=== SELECTED TEXT ===
SECURITIES AND EXCHANGE COMMISSION

WASHINGTON, DC 20549

 

FORM 8-K

 

CURRENT REPORT

 

Pursuant to Section 13 or 15(d) of the Securities Exchange Act of 1934

 

Date of report (Date of earliest event reported): March 25, 2024

 

BIOTRICITY INC.

(Exact name of registrant as specified in its charter)

 

Nevada   001-40761   30-0983531

(State or Other Jurisdiction of

Incorporation or Organization)

 

(Commission

File Number)

 

(IRS Employer

Identification No.)

 

203 Redwood Shores Parkway, Suite 600

Redwood City, California 94065

(Address of Principal Executive Offices)

 

(650) 832-1626

(Registrant’s telephone number, including area code)

 

Check the appropriate box below if the Form 8-K filing is intended to simultaneously satisfy the filing obligation of the registrant under any of the following provisions (see General Instruction A.2. below):

 

Written communications pursuant to Rule 425 under the Securities Act (17 CFR 230.425)
   
Soliciting material pursuant to Rule 14a-12 under the Exchange Act (17 CFR 240.14a-12)
   
Pre-commencement communications pursuant to Rule 14d-2(b) under the Exchange Act (17 CFR 240.14d-2(b))
   
Pre-commencement communications pursuant to Rule 13e-4(c) under the Exchange Act (17 CFR 240.13e-4(c))

 

Securities registered pursuant to Section 12(b) of the Act:

 

Title of Class   Trading Symbol (s)   Name of each exchange on which registered
Common Stock, Par Value $0.001   BTCY   Nasdaq Capital Market

 

Indicate by check mark whether the registrant is an emerging growth company as defined in Rule 405 of the Securities Act of 1933 (§230.405 of this chapter) or Rule 12b-2 of the Securities Exchange Act of 1934 (§240.12b-2 of this chapter).

 

Emerging growth company

 

If an emerging growth company, indicate by check mark if the registrant has elected not to use the extended transition period for complying with any new or revised financial accounting standards provided pursuant to Section 13(a) of the Exchange Act. ☐

 

 

 

 

 

 

Item 1.01. Entry into a Material Definitive Agreement.
===
## ABOUT THIS EXERCISE
According to the Biotricity Form 8-K, on which exchange is the company's common stock registered?
=== DATASET ENTRIES ===
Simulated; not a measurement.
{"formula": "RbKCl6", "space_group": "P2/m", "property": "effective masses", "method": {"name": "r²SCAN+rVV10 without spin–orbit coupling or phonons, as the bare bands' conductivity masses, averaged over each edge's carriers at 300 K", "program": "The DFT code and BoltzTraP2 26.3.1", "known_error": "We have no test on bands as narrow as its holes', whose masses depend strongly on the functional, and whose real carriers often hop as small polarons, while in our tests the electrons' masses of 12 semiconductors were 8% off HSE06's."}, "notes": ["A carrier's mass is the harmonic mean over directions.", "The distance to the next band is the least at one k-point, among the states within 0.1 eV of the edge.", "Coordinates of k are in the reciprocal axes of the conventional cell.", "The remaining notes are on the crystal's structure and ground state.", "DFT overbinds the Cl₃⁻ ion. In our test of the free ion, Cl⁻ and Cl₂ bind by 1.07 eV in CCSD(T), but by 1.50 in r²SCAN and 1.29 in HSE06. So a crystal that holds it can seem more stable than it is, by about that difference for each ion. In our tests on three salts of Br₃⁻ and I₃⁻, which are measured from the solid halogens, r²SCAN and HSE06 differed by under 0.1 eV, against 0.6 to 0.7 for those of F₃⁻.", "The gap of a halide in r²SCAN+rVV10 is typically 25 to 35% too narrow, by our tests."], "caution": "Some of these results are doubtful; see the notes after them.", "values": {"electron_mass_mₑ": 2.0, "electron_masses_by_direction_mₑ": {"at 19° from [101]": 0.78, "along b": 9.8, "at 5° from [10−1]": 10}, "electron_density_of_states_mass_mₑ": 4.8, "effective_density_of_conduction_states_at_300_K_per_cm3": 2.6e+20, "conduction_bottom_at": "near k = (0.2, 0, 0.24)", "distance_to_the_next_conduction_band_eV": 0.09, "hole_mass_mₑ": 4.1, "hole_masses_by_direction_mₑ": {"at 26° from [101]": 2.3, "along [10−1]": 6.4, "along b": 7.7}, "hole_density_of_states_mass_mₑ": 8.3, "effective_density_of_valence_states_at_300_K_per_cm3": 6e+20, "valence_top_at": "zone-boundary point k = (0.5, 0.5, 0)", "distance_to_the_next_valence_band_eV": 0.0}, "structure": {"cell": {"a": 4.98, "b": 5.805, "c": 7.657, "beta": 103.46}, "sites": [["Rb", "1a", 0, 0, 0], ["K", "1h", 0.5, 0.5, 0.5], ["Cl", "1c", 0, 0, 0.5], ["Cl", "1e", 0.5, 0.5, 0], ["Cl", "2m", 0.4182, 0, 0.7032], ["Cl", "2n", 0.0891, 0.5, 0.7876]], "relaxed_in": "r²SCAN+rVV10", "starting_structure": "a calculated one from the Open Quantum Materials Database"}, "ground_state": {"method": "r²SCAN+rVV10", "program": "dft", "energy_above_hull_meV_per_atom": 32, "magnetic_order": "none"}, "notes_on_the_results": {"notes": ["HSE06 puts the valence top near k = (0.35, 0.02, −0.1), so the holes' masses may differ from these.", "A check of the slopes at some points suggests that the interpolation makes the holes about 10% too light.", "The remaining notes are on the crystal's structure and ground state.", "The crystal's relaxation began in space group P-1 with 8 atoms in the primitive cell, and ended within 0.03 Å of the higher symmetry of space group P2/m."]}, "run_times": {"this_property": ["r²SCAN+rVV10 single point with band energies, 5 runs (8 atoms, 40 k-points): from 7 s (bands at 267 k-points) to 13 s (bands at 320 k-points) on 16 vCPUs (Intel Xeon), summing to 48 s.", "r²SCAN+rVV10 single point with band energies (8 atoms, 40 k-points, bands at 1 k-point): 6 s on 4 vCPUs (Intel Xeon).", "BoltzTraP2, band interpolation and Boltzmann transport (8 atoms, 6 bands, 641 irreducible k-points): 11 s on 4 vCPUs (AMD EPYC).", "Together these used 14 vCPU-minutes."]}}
===
=== DATASET ENTRIES ===
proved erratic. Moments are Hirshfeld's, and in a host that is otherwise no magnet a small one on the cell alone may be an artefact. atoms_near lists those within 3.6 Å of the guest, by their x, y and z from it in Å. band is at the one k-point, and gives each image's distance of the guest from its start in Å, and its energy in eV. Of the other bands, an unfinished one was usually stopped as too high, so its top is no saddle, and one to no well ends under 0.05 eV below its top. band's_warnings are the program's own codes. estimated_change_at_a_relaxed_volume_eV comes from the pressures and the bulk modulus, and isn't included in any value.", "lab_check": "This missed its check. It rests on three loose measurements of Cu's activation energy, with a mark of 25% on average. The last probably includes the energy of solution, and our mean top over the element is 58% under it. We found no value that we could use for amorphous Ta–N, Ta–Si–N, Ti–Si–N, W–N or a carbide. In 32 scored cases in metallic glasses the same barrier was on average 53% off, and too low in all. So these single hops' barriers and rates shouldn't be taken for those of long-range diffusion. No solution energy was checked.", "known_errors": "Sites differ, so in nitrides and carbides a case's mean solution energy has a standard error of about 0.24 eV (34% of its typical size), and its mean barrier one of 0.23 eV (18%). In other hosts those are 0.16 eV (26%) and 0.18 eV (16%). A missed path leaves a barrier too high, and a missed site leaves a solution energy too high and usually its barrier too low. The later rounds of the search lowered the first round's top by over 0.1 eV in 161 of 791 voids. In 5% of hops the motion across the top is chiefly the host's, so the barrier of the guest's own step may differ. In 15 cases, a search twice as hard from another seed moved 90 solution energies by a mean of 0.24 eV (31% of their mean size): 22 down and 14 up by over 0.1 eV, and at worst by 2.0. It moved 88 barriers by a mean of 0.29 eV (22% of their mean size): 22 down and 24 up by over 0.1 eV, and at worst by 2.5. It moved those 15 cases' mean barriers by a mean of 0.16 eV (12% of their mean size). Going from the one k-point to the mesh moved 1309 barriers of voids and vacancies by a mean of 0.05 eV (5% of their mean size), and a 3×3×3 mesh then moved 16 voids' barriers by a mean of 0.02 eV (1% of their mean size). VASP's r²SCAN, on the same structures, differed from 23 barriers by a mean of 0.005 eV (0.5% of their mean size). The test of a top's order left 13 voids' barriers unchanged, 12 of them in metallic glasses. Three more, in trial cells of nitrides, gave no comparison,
===
## EXERCISE OUTPUT
Nasdaq Capital Market